We conclude the court properly determined section 1793.2(b)(2)(B) does
not require payment of vehicle registration renewal fees and related costs incurred after
the initial purchase or lease. Accordingly, we affirm.
FACTS
In June 2012, plaintiff leased a Mercedes-Benz from defendant for personal
use. The complaint alleged the car came with an express written warranty covering
repairs for any defects. During the warranty period, the car allegedly exhibited a variety
of defects which caused the navigation system and key fob to malfunction, the steering
column adjustment mechanism and power seats to be inoperative, the coolant level
warning light to illuminate, and smoke to emanate from the cigarette lighter.
After bringing the issues to defendant’s attention, and frustrated with
defendant’s supposed failure to abide by its warranty obligations, plaintiff filed suit.

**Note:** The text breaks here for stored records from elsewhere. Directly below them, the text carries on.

O 0.204 0.304 10.944
O 6.471 3.975 10.938
O 0.864 7.652 10.936
Hf 5.492 1.977 11.294
Hf -0.116 5.654 11.296
Hf 6.156 9.333 11.292
Hf 5.997 5.952 11.539
Hf 0.39 9.63 11.541
O 4.224 0.414 11.618
Hf -0.274 2.284 11.598
O -1.381 4.089 11.62
O 4.886 7.768 11.61
O 9.625 1.677 11.686
O 4.017 5.361 11.671
Hf 2.908 7.175 11.746
O -1.587 9.036 11.672
Hf -2.703 10.854 11.748
Hf 8.523 3.491 11.758
Hf 8.362 0.11 11.977
Hf 2.755 3.796 11.978
Hf -2.845 7.475 11.985
O 2.43 9.146 12.346
O 1.765 1.8 12.355
O 8.037 5.464 12.353
O 7.242 1.952 12.51
O 1.628 5.631 12.511
O -3.975 9.31 12.499
O 4.555 3.014 12.834
O 5.212 10.355 12.841
O -1.05 6.677 12.853
O -0.296 2.545 13.639
O 5.985 6.212 13.569
O 0.376 9.874 13.567
O 3.207 7.203 13.914
O -2.416 10.877 13.914
O 8.82 3.52 13.956
O 2.434 3.66 14.073
O -3.188 7.348 14.069
O 3.08 10.999 14.068
Hf 1.454 1.684 14.501
Hf 7.731 5.35 14.487
Hf 2.127 9.035 14.506
O 5.594 1.382 14.696
O 6.257 8.74 14.743
Hf 7.594 1.911 14.769
Hf 4.497 3.2 14.796
O -0.009 5.071 14.835
Hf 1.993 5.603 14.774
Hf -1.113 6.904 14.818
Hf -3.622 9.284 14.795
Hf 5.152 10.56 14.803
O 0.237 0.088 15.02
O 6.509 3.757 15.012
Hf 5.008 7.141 15.03
O 0.913 7.445 14.987
Hf -0.603 10.824 15.019
Hf -1.28 3.496 15.217
O 9.641 1.533 15.411
O 4.073 5.243 15.391
O -1.556 8.93 15.402
O -2.367 5.386 15.525
O 3.275 1.661 15.564
O 3.921 9.017 15.576
O 0.523 2.705 16.105
O 6.687 6.384 16.102
O 1.058 10.051 16.085
H 1.046 3.462 16.47
H 7.204 7.144 16.48
H 1.571 10.828 16.461
O 7.234 1.243 16.691
O 1.797 5.03 16.729
O 7.974 8.687 16.736
H 8.099 3.338 17.108
H -0.005 6.419 17.145
H 2.65 4.982 17.171
H 7.998 1.14 17.262
H -3.085 8.672 17.25
H -1.738 6.782 17.56
H 9.827 1.519 17.715
N 10.127 3.611 17.74
H 8.477 4.962 17.672
C 8.672 3.905 17.842
C -0.76 6.469 17.934
H -0.446 2.009 18.227
C 10.37 2.258 18.303
H -0.417 7.233 18.637
H 1.268 3.561 18.657
H 8.282 3.618 18.824
Si -0.897 4.824 18.802
H 10.045 2.197 19.349
C 0.719 4.121 19.41
H 1.359 4.944 19.737
H 9.008 5.664 20.128
H 0.543 3.472 20.271
C -1.946 5.108 20.331
H 9.653 4.181 20.84
H -1.353 5.698 21.036

A slab (C5H27Hf36NO78Si), relaxed in r2SCAN+rVV10 with the first 45 atoms held:
148
Lattice="11.8704 0 0 -4.9449 11.0328 0 0 0 32.5" pbc="T T F"
H 5.751 0.775 6.004
H 0.148 4.439 6
H 6.411 8.122 6.001
O 6.536 0.742 6.556
O 0.933 4.409 6.553
O 7.196 8.091 6.554
H 7.313 2.317 6.789
H 1.708 5.995 6.787
H -3.897 9.674 6.787
O 7.827 3.063 7.194
O 2.221 6.74 7.193
O -3.384 10.418 7.194
O 10.59 0.437 7.717
O 4.985 4.115 7.717
O -0.62 7.793 7.717
O 4.18 0.523 7.891
O -1.425 4.201 7.891
O 4.84 7.878 7.891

Among the complaint’s six causes of action was one alleging defendant, following
unsuccessful attempts to repair the problems, refused to promptly replace the car or pay
restitution pursuant to section 1793.2. The relief sought included damages in the amount
of approximately $46,800, civil penalties, and attorney’s fees and costs.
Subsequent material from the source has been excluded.